Has not God made foolish the wisdom of the world? For since, in the wisdom of God, the world did not know God through wisdom, God decided through the foolishness of our proclamation, to save those who believe. For Jews demanded signs and Greeks desire wisdom, but we proclaim Christ crucified, a stumbling block to Jews and foolishness to Gentiles, but to those who are the called, both Jews and Greeks, Christ the power of God and the wisdom of God. For God’s foolishness is wiser than human wisdom, and God’s weakness is stronger than human strength (1 Corinthians 1:20-25, NRSV).
A Christian response to worldly wisdom, to the factors of popular, civil and political influence on memory, is to question what at first might seem wise and appropriate in order to allow God to illuminate the true wisdom.
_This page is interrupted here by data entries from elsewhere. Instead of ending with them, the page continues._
{"formula": "tetragonal (P42/nmc) Hf0.5Zr0.5O2 with Ga on 18.8% of the cation sites and compensating vacancies on 4.69% of the O sites", "case": "stress-free, one quasi-random Hf13Zr13Ga6O61 cell", "xc": "hybrid DFT (HSE06)", "remark": "the same calculation in r2SCAN+rVV10 missed its lab check; the tetragonal cell is distorted, and is tetragonal only on average", "mean static dielectric constant at fixed strain": 24.5, "lowest eigenvalue of the clamped static dielectric tensor": 18.5, "intermediate principal static κ at fixed strain": 25.4, "largest principal static dielectric constant at fixed strain": 29.8}
{"formula": "tetragonal (P42/nmc) ZrO2 with Ge on 12.5% of the cation sites, with the dopants filling adjacent cation planes in turn, normal to the polar phase's a axis", "case": "stress-free, Zr28Ge4O64 cell", "xc": "DFT-PBEsol", "remark": "the same calculation in r2SCAN+rVV10 missed its lab check; the tetragonal cell is distorted, and is tetragonal only on average", "mean static dielectric constant at fixed strain": 37.8, "lowest eigenvalue of the clamped static dielectric tensor": 21.6, "intermediate principal static κ at fixed strain": 45.1, "largest principal static dielectric constant at fixed strain": 46.7}
{"formula": "polar orthorhombic (Pca21) ZrO2 with Ge on 6.25% of the cation sites", "case": "(111) film at -1% biaxial strain, one quasi-random Zr30Ge2O64 cell", "xc": "DFT (LDA)", "remark": "not checked against measurements", "mean static dielectric constant at fixed strain": 25.2, "ε_zz^S (static, z along the film normal)": 26.9, "mean optical dielectric constant": 5.45, "clamped static relative permittivity along a (long axis)": 20.3, "ε_b at fixed strain (static)": 26.6, "static relative permittivity ε_r along the polar c-axis at constant strain": 28.8}
{"formula": "tetragonal (P42/nmc) HfO2 with Al on 6.25% of the cation sites and compensating vacancies on 1.56% of the O sites", "case": "clamped to the polar phase's (111) plane at 0% biaxial strain, in its own lowest orientation, one quasi-random Hf30Al2O63 cell", "xc": "DFT-PBEsol", "remark": "the same calculation in r2SCAN+rVV10 missed its lab check; the tetragonal cell is distorted, and is tetragonal only on average", "mean static dielectric constant at fixed strain": 30.6, "static permittivity normal to the film at fixed strain, with its fourfold axis at about 55° to the film's normal": 31.4, "lowest eigenvalue of the clamped static dielectric tensor": 22.2, "intermediate principal static κ at fixed strain": 32.6, "largest principal static dielectric constant at fixed strain": 37.1}
{"formula": "tetragonal (P42/nmc) phase of HfO2 doped with Ca on 6.25% of cation sites, with 3.12% of the O sites vacant for charge compensation", "case": "0% biaxial strain relative to the polar phase's (111) plane, lowest-energy orientation for this phase, one Hf30Ca2O62 SQS cell", "xc": "DFT (LDA)", "remark": "the same calculation in r2SCAN+rVV10 missed its lab check; the tetragonal cell is distorted, and is tetragonal only on average", "mean static dielectric constant at fixed strain": 34.3, "static permittivity normal to the film at fixed strain, with its fourfold axis at about 55° to the film's normal": 32.0, "lowest eigenvalue of the clamped static dielectric tensor": 23.7, "intermediate principal static κ at fixed strain": 31.2, "largest principal static dielectric constant at fixed strain": 47.9}
{"formula": "P21/c Hf0.5Zr0.5O2 with 3.12% of the cations replaced by La and 3.12% by Ta", "case": "no applied stress, one SQS realization with cell contents Hf15Zr15LaTaO64", "xc": "hybrid DFT (HSE06)", "mean static dielectric constant at fixed strain": 18.9, "lowest eigenvalue of the clamped static dielectric tensor": 15.8, "intermediate principal static κ at fixed strain": 19.4, "largest principal static dielectric constant at fixed strain": 21.4}
{"formula": "anatase TiO2 with 2 Zr for Ti in 8 formula units", "case": "one quasi-random cell, stress-free, space group P-1, the ideal anatase cell's axes a ≤ b, single domain at 0 K and fixed strain", "xc": "r2SCAN+rVV10 with PBEsol's Born charges and ε∞", "remark": "this method missed its lab check", "directionally averaged static relative permittivity ε_r": 50.8, "ε_a(0)": 77.0, "static κ along the b axis": 50.1, "static k value in the c direction": 25.3}
{"formula": "aluminum-doped HfO2, monoclinic P21/c polymorph, 12.5% cation-site substitution, 3.12% of O sites vacant as compensation", "case": "-2% biaxial strain relative to the polar phase's (001) plane, lowest-energy orientation for this phase, one Hf28Al4O62 SQS cell", "xc": "DFT-PBEsol", "remark": "not checked against measurements", "mean static dielectric constant at fixed strain": 17.6, "static permittivity normal to the film at fixed strain, with its long axis along the film's normal and its twofold axis in the film's plane": 14.9, "mean optical dielectric constant": 4.82, "lowest eigenvalue of the clamped static dielectric tensor": 14.7, "intermediate principal static κ at fixed strain": 18.0, "largest principal static dielectric constant at fixed strain": 20.0}
{"formula": "m-ZrO2 (space group P21/c) with uncompensated oxygen vacancies at 1.56% of oxygen sites", "case": "clamping: polar-phase (111) plane at +2% biaxial strain, orientation: lowest in energy for this phase, cell: Zr32O63", "xc": "DFT-PBEsol", "remark": "not checked against measurements", "mean static dielectric constant at fixed strain": 22.2, "clamped out-of-plane static dielectric constant, long axis tilted ~55° and 2-fold axis ~55° from the film normal, the normal lying within the obtuse angle": 22.9, "mean optical dielectric constant": 5.73, "lowest eigenvalue of the clamped static dielectric tensor": 18.3, "intermediate principal static κ at fixed strain": 23.7, "largest principal static dielectric constant at fixed strain": 24.6}
{"formula": "polar orthorhombic HfO2 (space group Pca2_1) with 12.5% of the cations replaced by In and 12.5% by Nb", "case": "no applied stress, one SQS realization with cell contents Hf24In4Nb4O64", "xc": "r2SCAN+rVV10", "mean static dielectric constant at fixed strain": 22.9, "clamped static relative permittivity along a (long axis)": 20.4, "ε_b at fixed strain (static)": 24.7, "static relative permittivity ε_r along the polar c-axis at constant strain": 23.7}
{"formula": "rutile-type TiO2 with 1 N and 1 F substituted on the O sublattice per 16-formula-unit cell", "case": "lowest arrangement found, stress-free, space group Fmm2, the ideal rutile cell's axes a ≤ b, single domain at 0 K and fixed strain", "xc": "DFT-PBEsol", "remark": "the same calculation in r2SCAN+rVV10 missed its lab check; a very soft mode makes the permittivity uncertain along one axis; functionals disagree over twofold along one direction; functionals disagree on how polar it is; the cell is polar, so this may be a frozen ferroelectric's response; undoped rutile TiO2 comes out much too soft", "directionally averaged static relative permittivity ε_r": 423, "ε_a(0)": 175, "static κ along the b axis": 175, "static k value in the c direction": 920}
{"formula": "Ga-substituted rutile TiO2 (8-f.u. supercell, 2 Ga_Ti, 1 oxygen vacancy)", "case": "(110) film commensurately strained to a SnO2 substrate, minimum-energy configuration among those examined, P1, ideal rutile axes ordered a ≤ b, single domain, 0 K, all strains held constant", "xc": "r2SCAN+rVV10 with PBEsol's Born charges and ε∞", "remark": "this method missed its lab check; for one orientation of the dopants; the cell is polar, so this may be a frozen ferroelectric's response; undoped rutile TiO2 comes out much too soft", "directionally averaged static relative permittivity ε_r": 37.8, "static dielectric constant perpendicular to the film": 33.7, "ε_a(0)": 33.9, "static κ along the b axis": 37.5, "static k value in the c direction": 41.8}
{"formula": "tetragonal P42/nmc HfO2 with Si substituting 9.38% of the cations", "case": "no applied stress, one SQS realization with cell contents Hf29Si3O64", "xc": "hybrid DFT (HSE06)", "remark": "the same calculation in r2SCAN+rVV10 missed its lab check; the tetragonal cell is distorted, and is tetragonal only on average", "mean static dielectric constant at fixed strain": 29.3, "lowest eigenvalue of the clamped static dielectric tensor": 17.9, "intermediate principal static κ at fixed strain": 33.1, "largest principal static dielectric constant at fixed strain": 36.9}
{"formula": "CaTiO3 in its perovskite form", "case": "(001) film clamped to the lattice of SrMoO3, space group Pmn21, pseudocubic axes a ≤ b, single domain at 0 K and fixed strain", "xc": "DFT-PBEsol", "remark": "the same calculation in r2SCAN+rVV10 missed its lab check; the cell is polar, so this may be a frozen ferroelectric's response; r2SCAN+rVV10 overestimates undoped CaTiO3's permittivity", "directionally averaged static relative permittivity ε_r": 38.9, "static dielectric constant perpendicular to the film": 47.2, "ε_a(0)": 34.8, "static κ along the b axis": 34.8, "static k value in the c direction": 47.2}
{"formula": "polar orthorhombic ZrO2 (space group Pca2_1) with 6.25% of the cations replaced by Y and 6.25% by Ta", "case": "(001) thin film under 0% biaxial strain, one quasirandom Zr28Y2Ta2O64 supercell", "xc": "DFT (r2SCAN)", "remark": "not checked against measurements", "mean static dielectric constant at fixed strain": 26.3, "ε_zz^S (static, z along the film normal)": 28.1, "mean optical dielectric constant": 5.02, "clamped static relative permittivity along a (long axis)": 22.2, "ε_b at fixed strain (static)": 28.7, "static relative permittivity ε_r along the polar c-axis at constant strain": 28.1}
{"formula": "gadolinium-doped ZrO2 in the polar Pca2_1 phase, Gd on 6.25% of cation sites with compensating V_O on 1.56% of O sites", "case": "(001) thin film under +3% biaxial strain, one quasirandom Zr30Gd2O63 supercell", "xc": "DFT-PBEsol", "remark": "not checked against measurements", "mean static dielectric constant at fixed strain": 31.5, "ε_zz^S (static, z along the film normal)": 33.6, "mean optical dielectric constant": 5.41, "clamped static relative permittivity along a (long axis)": 24.2, "ε_b at fixed strain (static)": 36.7, "static relative permittivity ε_r along the polar c-axis at constant strain": 33.6}
{"formula": "gadolinium-doped Hf0.5Zr0.5O2, monoclinic P21/c polymorph, 18.8% cation-site substitution, 4.69% of O sites vacant as compensation", "case": "no applied stress, one SQS realization with cell contents Hf13Zr13Gd6O61", "xc": "DFT (LDA)", "mean static dielectric constant at fixed strain": 17.8, "lowest eigenvalue of the clamped static dielectric tensor": 15.7, "intermediate principal static κ at fixed strain": 18.4, "largest principal static dielectric constant at fixed strain": 19.4}
{"formula": "tetragonal (P42/nmc) phase of Hf0.5Zr0.5O2 doped with Gd on 6.25% of cation sites, with 1.56% of the O sites vacant for charge compensation", "case": "0% biaxial strain relative to the polar phase's (001) plane, lowest-energy orientation for this phase, one Hf15Zr15Gd2O63 SQS cell", "xc": "DFT (r2SCAN)", "remark": "the same calculation in r2SCAN+rVV10 missed its lab check; the tetragonal cell is distorted, and is tetragonal only on average", "mean static dielectric constant at fixed strain": 33.8, "out-of-plane static permittivity at fixed strain, fourfold axis in plane": 40.6, "lowest eigenvalue of the clamped static dielectric tensor": 20.7, "intermediate principal static κ at fixed strain": 39.8, "largest principal static dielectric constant at fixed strain": 40.8}
{"formula": "lutetium-doped Hf0.5Zr0.5O2 in the polar Pca2_1 phase, Lu on 6.25% of cation sites with compensating V_O on 1.56% of O sites", "case": "(001) thin film under 0% biaxial strain, one quasirandom Hf15Zr15Lu2O63 supercell", "xc": "DFT (LDA)", "remark": "not checked against measurements", "mean static dielectric constant at fixed strain": 22.5, "ε_zz^S (static, z along the film normal)": 23.6, "mean optical dielectric constant": 5.25, "clamped static relative permittivity along a (long axis)": 19.8, "ε_b at fixed strain (static)": 24.1, "static relative permittivity ε_r along the polar c-axis at constant strain": 23.6}
{"formula": "polar orthorhombic (Pca21) ZrO2 with Ca on 3.12% of the cation sites and compensating vacancies on 1.56% of the O sites", "case": "(001) film at +2% biaxial strain, one quasi-random Zr31CaO63 cell", "xc": "DFT (LDA)", "remark": "not checked against measurements", "mean static dielectric constant at fixed strain": 26.7, "ε_zz^S (static, z along the film normal)": 27.9, "mean optical dielectric constant": 5.42, "clamped static relative permittivity along a (long axis)": 22.6, "ε_b at fixed strain (static)": 29.4, "static relative permittivity ε_r along the polar c-axis at constant strain": 27.9}
{"formula": "tetragonal P42/nmc Hf0.5Zr0.5O2 with Ge substituting 6.25% of the cations", "case": "0% biaxial strain relative to the polar phase's (001) plane, lowest-energy orientation for this phase, one Hf15Zr15Ge2O64 SQS cell", "xc": "r2SCAN+rVV10", "remark": "this method missed its lab check; the tetragonal cell is distorted, and is tetragonal only on average; functionals disagree widely", "mean static dielectric constant at fixed strain": 42.6, "out-of-plane static permittivity at fixed strain, fourfold axis in plane": 46.3, "lowest eigenvalue of the clamped static dielectric tensor": 18.4, "intermediate principal static κ at fixed strain": 37.4, "largest principal static dielectric constant at fixed strain": 71.9}
{"formula": "m-HfO2 (space group P21/c) with uncompensated oxygen vacancies at 1.56% of oxygen sites", "case": "clamping: polar-phase (111) plane at -2% biaxial strain, orientation: lowest in energy for this phase, cell: Hf32O63", "xc": "DFT-PBEsol", "remark": "not checked against measurements; the monoclinic phase is strongly distorted", "mean static dielectric constant at fixed strain": 20.6, "static permittivity normal to the film at fixed strain, with its long axis at about 55° to the film's normal, its twofold axis at about 55° to the film's normal and the normal within its acute angle": 19.9, "mean optical dielectric constant": 5.10, "lowest eigenvalue of the clamped static dielectric tensor": 15.2, "intermediate principal static κ at fixed strain": 20.1, "largest principal static dielectric constant at fixed strain": 26.4}
{"formula": "polar orthorhombic (Pca21) HfO2 with La on 6.25% of the cation sites and Nb on 6.25% of the cation sites", "case": "stress-free, one quasi-random Hf28La2Nb2O64 cell", "xc": "DFT (LDA)", "mean static dielectric constant at fixed strain": 23.3, "clamped static relative permittivity along a (long axis)": 20.8, "ε_b at fixed strain (static)": 26.0, "static relative permittivity ε_r along the polar c-axis at constant strain": 23.3}
{"formula": "(110) MgO/BeO superlattice in the rock-salt structure", "case": "3 and 1 cation planes in turn, stress-free, space group Pm, pseudocubic axes a ≤ b, single domain at 0 K and fixed strain", "xc": "DFT-PBEsol", "remark": "not checked against measurements; r2SCAN+rVV10 misses the rise in permittivity seen in real (Be,Mg)O films", "directionally averaged static relative permittivity ε_r": 9.54, "out-of-plane static relative permittivity": 8.48, "ε_a(0)": 8.98, "static κ along the b axis": 8.98, "static k value in the c direction": 10.7}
{"compound": "clean α-Al₂O₃(0001)", "system": "surface Al atom (bonded to 5 O; 1.5 Å below the adsorbate-free surface's top heavy atom) beside intact adsorbed WF6, coverage 0.73 per nm²", "method": "HSE06 ΔSCF on r2SCAN+rVV10 geometries", "remark": "its lab check passed, but had no case like this; partly dissociated, with a bond stretched by over 18%; its calibration, in a metal, may not carry over; at best metastable, as a reacted form is lower; a bond of the surface opens", "Al 2p3/2 BE (vs. E_vac of the adsorbate-free surface, one-point calibration to experiment) [eV]": 78.82}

DFT results

1. Ta2Au2In (I4/mmm): PET-OMAD-S (machine-learned potential) volume 18.2 Å³ per atom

St. Paul and St. Bonaventure challenge the conventional notion of the memory of 9/11 by reminding us to examine what has shaped and informed it. Is this how God sees what happened on 9/11? Is this how Jesus Christ would respond after such an event?
To speak with a Franciscan voice, to remember, commemorate and mourn as one who lives the gospel would, we must be willing to step back and challenge the individual and collective memory of that fateful day ten years ago. We must be willing to ask about what factors have come together to produce the story that is passed along as the memory, challenging the conventional wisdom as Jesus himself had. “You have heard that it was said, ‘you shall love your neighbor and hate your enemy.’ But I say to you, Love your enemies and pray for those who persecute you” (Matthew 5:43-44). Though to many a Franciscan voice will sound foolish, it is nevertheless rooted in the wisdom of God.